Investigating the behavior of fractional viscoelastic materials

Fractional calculus is an old mathematical topic; yet, its application in physics and engineering is more recent. In viscoelasticity and hereditary solid mechanics fractional order derivatives have been used to describe the system behavior. From a mathematical perspective, fractional derivatives are an extension of ordinary derivatives, and possess mathematical definitions and properties that stem from ordinary derivatives. In this particular project, we focus on the constitutive differential equations governing the time-dependent indentation response for axisymetric indenters into a fractional viscoelastic half-space. The indentation creep and relaxation functions suitable for the back analysis of fractional viscoelastic properties from indentation data are studied. Using the correspondence principle of viscoelasticty, we can find and compare the differential order of the governing equations of the indentation response with the one governing the material level.
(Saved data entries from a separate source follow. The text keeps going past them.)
9.63, 14.61], [-4.83, 16.13, 14.68], [1.35, 11.76, 14.68], [-8.79, 7.81, 14.75], [-4.1, 7.49, 14.83], [2.6, 9.86, 14.84], [-7.93, 5.61, 14.92], [-3.83, 4.3, 16.25], [-1.74, 11.07, 16.33], [-1.01, 2.14, 16.35], [-6.68, 6.7, 16.48], [1.55, 8.75, 16.57], [-4.64, 13.13, 16.57], [0.49, 10.8, 16.67], [-5.18, 15.36, 16.8], [-4.45, 6.43, 16.81], [-2.35, 13.2, 16.89], [-4.45, 3.14, 18.23], [-8.79, 7.64, 18.3], [-2.08, 10.02, 18.31], [2.6, 9.69, 18.4], [-1.35, 1.37, 18.47], [-7.54, 5.74, 18.47], [-4.1, 7.87, 18.54], [-2.24, 3.56, 18.62], [-5.33, 5.2, 18.63], [-11.02, 7.79, 18.7], [-2.24, 13.1, 20.02], [1.37, 8.92, 20.15], [0.77, 11.18, 20.17], [-2.34, 6.24, 20.31], [-1.55, 10.92, 20.36], [-4.63, 6.56, 20.34], [-6.92, 6.88, 20.44], [-0.75, 1.92, 20.69], [-4.43, 12.98, 20.55], [-0.84, 8.74, 20.72], [-7.51, 5.31, 22.02], [-3.95, 7.91, 22.14], [2.34, 9.66, 22.16], [-5.15, 5.21, 22.1], [1.33, 11.78, 22.36], [-4.81, 16.21, 22.18], [-2.51, 3.42, 22.55], [-1.01, 11.82, 22.36], [-3.6, 14.33, 22.38], [-1.64, 1.26, 22.77], [-10.05, 8.88, 23.49], [-4.86, 6.71, 23.84], [-7.16, 6.47, 23.84], [-3.52, 11.14, 23.72], [-1.44, 4.44, 24.15], [1.6, 8.72, 24.05], [-2.64, 6.3, 24.24], [0.65, 11.25, 24.43], [-1.44, 10.69, 24.26], [3.86, 8.81, 24.59], [-9.78, 9.87, 36.18], [-8.73, 8.41, 35.69], [0.7, 1.12, 35.65], [-7.5, 9.87, 35.3], [-9.07, 8.42, 33.89], [-7.93, 9.87, 33.43], [-11.02, 8.42, 33.39], [-6.79, 8.42, 32.93], [-8.39, 9.87, 31.6], [-7.25, 8.42, 31.11], [-10.35, 9.87, 31.11], [-6.11, 9.87, 30.63], [-7.71, 8.42, 29.28], [-6.57, 9.87, 28.8], [-9.66, 8.41, 28.82], [-11.62, 8.4, 28.34], [-6.98, 9.88, 26.96], [-5.81, 17.13, 26.55], [-8.97, 9.85, 26.63], [-10.92, 9.81, 26.15], [2.6, 4.04, 36.18], [-8.73, 11.33, 35.69], [0.7, 4.04, 35.65], [-7.5, 12.79, 35.3], [-9.07, 11.33, 33.89], [-7.93, 12.79, 33.43], [1.35, 2.58, 33.39], [-6.79, 11.33, 32.93], [-8.39, 12.79, 31.6], [-7.25, 11.33, 31.11], [2.03, 4.04, 31.11], [-6.11, 12.79, 30.63], [-7.73, 11.33, 29.29], [-6.59, 12.81, 28.8], [-9.68, 11.35, 28.82], [0.75, 2.59, 28.27], [-7.04, 12.81, 26.97], [0.28, 2.55, 26.43], [-9.0, 12.81, 26.51], [1.44, 4.04, 25.9], [-3.59, 6.96, 36.18], [-2.54, 5.5, 35.69], [-5.48, 6.96, 35.65], [-1.32, 6.96, 35.3], [-2.88, 5.5, 33.89], [-1.74, 6.96, 33.43], [-4.84, 5.5, 33.39], [-0.6, 5.5, 32.93], [-2.2, 6.96, 31.6], [-1.07, 5.5, 31.11], [-4.16, 6.96, 31.11], [0.08, 6.96, 30.63], [-1.53, 5.5, 29.29], [-0.39, 6.95, 28.81], [-3.48, 5.52, 28.85], [-5.43, 5.51, 28.34], [-0.83, 6.93, 26.97], [-5.83, 5.51, 26.56], [-2.79, 6.93, 26.53], [-4.7, 6.94, 26.11], [2.6, 6.96, 36.18], [3.65, 5.5, 35.69], [0.7, 6.96, 35.65], [4.87, 6.96, 35.3], [3.31, 5.5, 33.89], [4.45, 6.96, 33.43], [1.35, 5.5, 33.39], [-6.79, 14.25, 32.93], [3.99, 6.96, 31.6], [-7.25, 14.25, 31.11], [2.03, 6.96, 31.11], [-6.11, 15.71, 30.62], [-7.73, 14.25, 29.29], [-6.58, 15.7, 28.8], [2.7, 5.47, 28.81], [0.75, 5.48, 28.34], [-7.03, 15.69, 26.95], [0.41, 5.51, 26.53], [3.34, 6.93, 26.63], [1.42, 6.98, 26.1], [-3.59, 9.87, 36.18], [-2.54, 8.41, 35.69], [-5.48, 9.87, 35.65], [-1.32, 9.87, 35.3], [-2.88, 8.42, 33.89], [-1.74, 9.87, 33.43], [-4.84, 8.42, 33.39], [-0.6, 8.42, 32.93], [-2.2, 9.87, 31.6], [-1.07, 8.42, 31.11], [-4.16, 9.87, 31.11], [0.07, 9.88, 30.61], [-1.52, 8.41, 29.28], [-0.37, 9.89, 28.77], [-3.48, 8.38, 28.81], [-5.43, 8.41, 28.3], [-0.79, 9.91, 26.9], [-5.74, 8.5, 26.43], [-2.82, 9.94, 26.69], [-4.68, 10.0, 26.2], [2.6, 9.87, 36.18], [3.65, 8.41, 35.69], [0.7, 9.87, 35.65], [-1.32, 1.12, 35.3], [3.31, 8.42, 33.89], [4.45, 9.87, 33.43], [1.35, 8.42, 33.39], [5.59, 8.42, 32.93], [3.99, 9.87, 31.6], [5.12, 8.42, 31.11], [2.03, 9.87, 31.11], [0.08, 1.13, 30.62], [4.66, 8.42, 29.29], [-0.37, 1.13, 28.79], [2.71, 8.43, 28.86], [0.76, 8.41, 28.36], [-0.81, 1.1, 26.98], [0.32, 8.38, 26.59], [3.44, 9.81, 26.58], [1.53, 9.75, 26.14], [-3.59, 12.79, 36.18], [-2.54, 11.33, 35.69], [-5.48, 12.79, 35.65], [-1.32, 12.79, 35.3], [-2.88, 11.33, 33.89], [-1.74, 12.79, 33.43], [-4.84, 11.33, 33.39], [-0.6, 11.33, 32.93], [-2.2, 12.79, 31.6], [-1.07, 11.33, 31.11], [-4.16, 12.79, 31.11], [0.08, 12.79, 30.61], [-1.51, 11.34, 29.28], [-0.37, 12.78, 28.77], [-3.48, 11.36, 28.87], [-5.44, 11.35, 28.39], [-0.76, 12.77, 26.89], [-5.82, 11.34, 26.61], [-2.75, 12.79, 26.59], [-4.7, 12.77, 26.17], [-3.59, 4.04, 36.18], [-2.54, 2.58, 35.69], [-5.48, 4.04, 35.65], [-1.32, 4.04, 35.3], [-2.88, 2.58, 33.89], [-1.74, 4.04, 33.43], [1.35, 11.33, 33.39], [-0.6, 2.58, 32.93], [-2.2, 4.04, 31.6], [-1.07, 2.58, 31.11], [-4.16, 4.04, 31.11], [0.07, 4.04, 30.61], [-1.52, 2.57, 29.28], [-0.39, 4.03, 28.77], [-3.47, 2.54, 28.8], [0.77, 11.33, 28.28], [-0.83, 4.04, 26.9], [0.52, 11.34, 26.38], [-2.84, 4.08, 26.64], [-4.68, 4.16, 26.05], [-9.78, 6.96, 36.18], [-2.54, 14.25, 35.69], [-5.48, 15.71, 35.65], [-7.5, 6.96, 35.3], [-2.88, 14.25, 33.89], [-7.93, 6.96, 33.43], [-4.84, 14.25, 33.39], [-6.79, 5.5, 32.93], [-8.39, 6.96, 31.6], [-7.25, 5.5, 31.11], [-4.16, 15.71, 31.11], [-6.11, 6.96, 30.62], [-7.71, 5.5, 29.28], [-6.58, 6.97, 28.77], [-3.49, 14.26, 28.84], [-5.44, 14.26, 28.32], [-7.01, 6.99, 26.92], [-5.85, 14.26, 26.46], [-9.01, 6.94, 26.56], [-4.73, 15.72, 26.03]], "largest_force_eV_per_A": 0.071}, "notes_on_the_results": {"known_limit": "Against measurements of liquid metals on crystals with a gap, this method's works of separation did worse than predicting no change. They are those of ideal, clean faces, and can be many times the measured ones, above all on diamond, SiC and nitrides. Where our DFT code holds a lanthanide's 4f shell in the core, it uses pslibrary's PAW files with an added f projector. That projector was set by agreement with VASP, so a repeat in VASP isn't wholly independent. ", "warnings": ["The joined cell has rearranged, moving an atom of O in Gd₂O₃ by 1.2 Å, and another search could end elsewhere."]}, "run_times": ["structure search with the learned potential PET-MAD and D3 (380 atoms): 1,773 s on 16 vCPUs (AMD EPYC).", "r²SCAN+rVV10 potentials and edges of a bulk crystal in our DFT code (40 atoms): 15 s on 16 vCPUs (AMD EPYC).", "HSE06 band edges of a bulk crystal in our DFT code (40 atoms): 206 s on 60 vCPUs (AMD EPYC).", "r²SCAN+rVV10 relaxation of a slab in our DFT code, 2 runs (380 atoms): 11,028 to 16,143 s each on 60 vCPUs (AMD EPYC, Intel Xeon).", "r²SCAN+rVV10 single point of a slab in our DFT code, 2 runs (380 atoms): 4,838 to 5,718 s each on 60 vCPUs (AMD EPYC).", "r²SCAN+rVV10 relaxation of a slab in our DFT code, 2 runs (200 atoms): 2,323 to 2,419 s each on 16 vCPUs (Intel Xeon).", "r²SCAN+rVV10 single point of a slab in our DFT code, 2 runs (200 atoms): 1,227 to 1,395 s each on 16 vCPUs (Intel Xeon).", "r²SCAN+rVV10 relaxation of a slab in our DFT code (180 atoms): 348 s on 16 vCPUs (Intel Xeon).", "r²SCAN+rVV10 single point of a slab in our DFT code (180 atoms): 467 s on 16 vCPUs (Intel Xeon)."]}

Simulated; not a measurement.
{"formula": "BaSnO3", "space_group": "Pnma", "property": "Mössbauer parameters", "of": {"nucleus": "119Sn"}, "method": {"name": "r²SCAN", "program": "dft", "known_error": "In our tests its isomer shifts missed 27 measured ones by 0.12 mm/s on average, and its splittings were typically a quarter off, and too large for tin(II)."}, "notes": ["The parameters are for atoms at rest. Velocities are for the γ ray of 23.87 keV. The splitting has the sign of eQVzz, for the excited level's tabulated quadrupole moment Q of −132 mb (Stone, IAEA, INDC(NDS)-0833, 2021).", "The isomer shift is against CaSnO₃ or SnO₂, from the density at the nucleus by a straight line that is fitted to the measured shifts of 27 sites. How well it ranks similar crystals hasn't been tested.", "Spin–orbit coupling is left out, which can move the gradients at and beside Sn. In our tests it moved some heavy elements' by next to nothing, and Bi's in Bi₂Se₃ by over half.", "The remaining notes are on the crystal's structure and ground state.", "The gap in r²SCAN is typically 20 to 30% too narrow, by our tests."], "structure": {"cell": {"a": 13.733, "b": 4.203, "c": 6.334}, "sites": [["Ba", "4c", 0.1388, 0.25, 0.0874], ["Sn", "4c", 0.4144, 0.25, 0.0698], ["O", "4c", 0.057, 0.25, 0.5278], ["O", "4c", 0.3081, 0.25, 0.869], ["O", "4c", 0.4193, 0.25, 0.3737]], "relaxed_in": "r²SCAN", "starting_structure": "a calculated one from the Alexandria database"}, "values": {"sites": {"Sn": {"isomer_shift_mm_per_s": 0.54, "quadrupole_splitting_mm_per_s": 1.91, "Vzz_1e21_V_per_m2": -21.9, "asymmetry": 0.56, "Vzz_axis": "at 27° to its shortest bond (to O)"}}}, "ground_state": {"method": "r²SCAN", "program": "dft", "energy_above_hull_meV_per_atom": 174, "magnetic_order": "none"}, "notes_on_the_results": {"notes": ["By Löwdin's projections, Sn's valence shell holds 0.86 s and 1.50 p electrons, of which the p orbital along the axis of Vzz holds 0.52 electrons, and the two across it 0.49 each on average. These counts move charge from anions to cations, so they compare only between sites with like neighbours, and to about 0.03 electron. In our tests an imbalance of under 0.2 electron followed the gradient poorly. In a few test crystals an s electron was worth about +3.6 mm/s of shift, and a p electron −0.4.", "The remaining notes are on the crystal's structure and ground state.", "The crystal lies 174 meV per atom above another structure of this formula, a measured one (COD 1538370) in space group Pm-3m."]}, "run_times": {"this_property": ["r²SCAN single point with electric field gradients (20 atoms, 112 k-points): 30 s on 4 vCPUs (Intel Xeon).", "r²SCAN single point (20 atoms, 112 k-points): 51 s on 4 vCPUs (Intel Xeon).", "Together these used 5.4 vCPU-minutes."]}}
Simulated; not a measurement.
{"formula": "SrAu6Si2", "space_group": "P4/mmm", "property": "orbital make-up of the electronic states", "method": {"name": "r²SCAN, with Löwdin's projections of the states", "program": "our DFT code", "known_error": "In our tests on 61 crystals, our DFT code and VASP agreed within 0.05 eV on a centre and 1 point on a share nine times in ten, but another choice of orbitals often changes a share by 10 to 60% of itself, and typically moves a centre by 0.1 eV, or by 0.3 for an early metal's d and 0.7 for a metal's p."}, "notes": ["Our DFT code projects the states on free atoms' orbitals, made orthogonal by Löwdin's method, and our own script averages over energy, so counts and shares are approximate.", "A shell's centre is the mean energy of the middle 80% of its filled states, over all its element's atoms, and its marks are the means around their 10% and 90% points. Its count includes its share of the bonds, so a formally empty shell has one too.", "Energies are from the Fermi level, and states are counted down to −12 eV, or −17 for Si 3p. A shell may have gaps between its marks, so its centre is a mean and needn't be a level. Weight in a distant band can pull a mark far out, and the centre too.", "Densities of states are of both spins, and are converged to about 5%, except beside narrow peaks and in dips. Those at the Fermi level are averaged over about 0.1 eV, so beside a steep edge they take in its tail.", "The empty d shell of Sr is projected on for the shares, and not for the counts.", "The d shell of Sr is wide enough to take in part of the neighbours' states, so its weight at the Fermi level can be too high.", "These states are calculated without spin–orbit coupling, which would split Au 5d."], "caution": "Some of these results are doubtful; see the notes after them.", "structure": {"cell": {"a": 4.502, "c": 8.397}, "sites": [["Sr", "1a", 0, 0, 0], ["Au", "1b", 0, 0, 0.5], ["Au", "1d", 0.5, 0.5, 0.5], ["Au", "4i", 0, 0.5, 0.2792], ["Si", "2h", 0.5, 0.5, 0.1467]], "relaxed_in": "r²SCAN", "starting_structure": "a guess, made by putting other elements into a known structure and scaling its cell"}, "values": {"filled_shells": {"Au 5d": {"electrons_per_atom": 9.7, "centre_eV": -4.76, "lower_mark_eV": -6.5, "upper_mark_eV": -2.9}, "Si 3p": {"electrons_per_atom": 3.3, "centre_eV": -3.98, "lower_mark_eV": -7.5, "upper_mark_eV": -0.8}}, "states_at_the_fermi_level_per_eV_per_atom": 0.26, "mean_states_per_eV_per_atom_in_ranges_from_the_fermi_level": {"−1.5 to 0 eV": 0.32, "−0.3 to 0 eV": 0.26, "0 to 0.3 eV": 0.29, "0 to 1.5 eV": 0.28}, "shares_at_the_fermi_level_percent": {"Si 3p": 25, "Au 5d": 20, "Sr 4d": 11, "the rest": 44}, "states_at_the_fermi_level_per_eV_per_atom_of_its_element": {"Sr 4d": 0.25, "Au 5d": 0.078, "Si 3p": 0.29}}, "ground_state": {"method": "r²SCAN", "program": "our DFT code", "energy_above_hull_meV_per_atom": 19, "magnetic_order": "none"}, "notes_on_the_results": {"notes": ["Within 1.5 eV of the Fermi level the density of states, per eV and atom and averaged over about 0.1 eV, is highest (0.47) at −1.45 eV. Within 1.5 eV of the Fermi level it is lowest (0.24) at the upper end of that range.", "The rest of the states lies in shells that aren't named, such as most elements' outer s, or in no orbital, as between the atoms. At the Fermi level it is so large that the named shells are a poor description. Most metals' empty p shells aren't projected on, so their neighbours' counts and shares take in part of that weight."]}, "run_times": {"this_property": ["Our DFT code, r²SCAN single point with density of states, 2 runs (9 atoms, 320 k-points, 1,800-point k-mesh for the density of states): 15 to 16 s each on 16 vCPUs (AMD EPYC).", "Of these, the runs added for the analysis of the shells (methods run: r²SCAN) used 4.0 vCPU-minutes.", "Of these, the runs added for the analysis of the Fermi level (methods run: r²SCAN) used 4.3 vCPU-minutes.", "A calculation may also rest on runs that weren't added for it."]}}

The difference in differential order between the material scale and indentation scale is more pronounced for the viscoelastic shear response than for the viscoelastic bulk response, which translates into the well known fact that an indentation test is rather a shear test than a hydrostatic test. Additionally, an original method for the inverse analysis of fractional viscoelastic properties is proposed and applied to experimental indentation creep data of Polystyrene. The method is based on fitting the time-dependent indentation data, in the Laplace domain, to the fractional viscoelastic model response. Applied to Polysterene, it is shown that the particular time-dependent response of this material is best captured by a bulk-and-deviator fractional viscoelastic model of the Zener type.